A demonstrator protests outside the Ecuadorian embassy, London, Wednesday June 20, 2012. WikiLeaks founder Julian Assange entered the embassy Tuesday in an attempt to gain political asylum. Ecuador said Assange would "remain at the embassy, under the protection of the Ecuadorean government" while authorities in the capital, Quito, considered his case. Assange was arrested in London in December 2010 at Sweden's request. Since then he has been fighting extradition to the Scandinavian country, where he is wanted for questioning over alleged sexual assaults on two women in 2010. (AP Photo/Tim Hales)

CHEN GUANGCHENG: 2012

Blind dissident Chen Guangcheng escaped house arrest in his Shandong village and sought refuge at the U.S. embassy in Beijing.

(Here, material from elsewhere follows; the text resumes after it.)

Simulation summary

gas-phase reaction SiMe3(NEt2) → SiMe3 + NEt2 by a collision-limit estimate on ωB97M(2)//PBE0-D3(BJ) (remark: not checked against measurements) => log10 of the upper-bound first-order rate constant (s⁻¹) in the high-pressure limit at 200 °C -24.4, log10 of the upper-bound first-order rate constant (s⁻¹) in the high-pressure limit at 300 °C -16.7, log10 of the upper-bound first-order rate constant (s⁻¹) in the high-pressure limit at 400 °C -11.3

He left after six days, and subsequently was allowed to go to New York with his wife and two children.

MANUEL NORIEGA: 1989

Manuel Noriega, military governor of Panama, sought refuge at the Apostolic Nunciature — the Vatican’s embassy — after being overthrown by a U.S. invasion. Noriega surrendered 10 days later after being assured he would not face the death penalty in the United States.

FANG LIZHI: 1989

Fang Lizhi, a Chinese astrophysicist and pro-democracy activist, and his wife Li Shuxian entered the U.S. Embassy in Beijing after Chinese authorities cracked down on pro-democracy protests. They lived in the embassy for 13 months before being allowed to go to the United States.

EDWARD LEE HOWARD: 1986

Edward Lee Howard, a former CIA agent, fled to Helsinki where he went to the Soviet Embassy and was granted asylum. Howard had been identified as a KGB agent by Soviet defector Vitaly Yurchenko, who later defected back to the Soviet Union as was awarded a medal.

CUBANS IN HAVANA: 1980

Six Cubans crashed a bus through the Peruvian Embassy gates in Havana on April 1, 1980. After Peru refused to turn the asylum-seekers over to the Cuban government, Fidel Castro ordered all security guards removed from the embassy. More than 10,000 Cubans then jammed the Peruvian embassy grounds demanding asylum. Castro then opened the port of Mariel and 125,000 Cubans left the country in a chaotic exodus by boats.

SVETLANA STALIN: 1966

Svetlana Stalin, daughter of Soviet dictator Joseph Stalin, went to the U.S. Embassy in New Delhi while she was in India returning the ashes of her husband. She returned to the Soviet Union in 1984, saying she wanted to reunite with her family. Her Soviet citizenship was restored but she left a year later to go back to the U.S. following a family feud.

CARDINAL JOZSEF MINDSZENTY: 1956

During Hungary’s Communist regime, Roman Catholic Cardinal Jozsef Mindszenty lived in the U.S. Embassy in Budapest from 1956 until 1971, when he was allowed to leave for Vienna.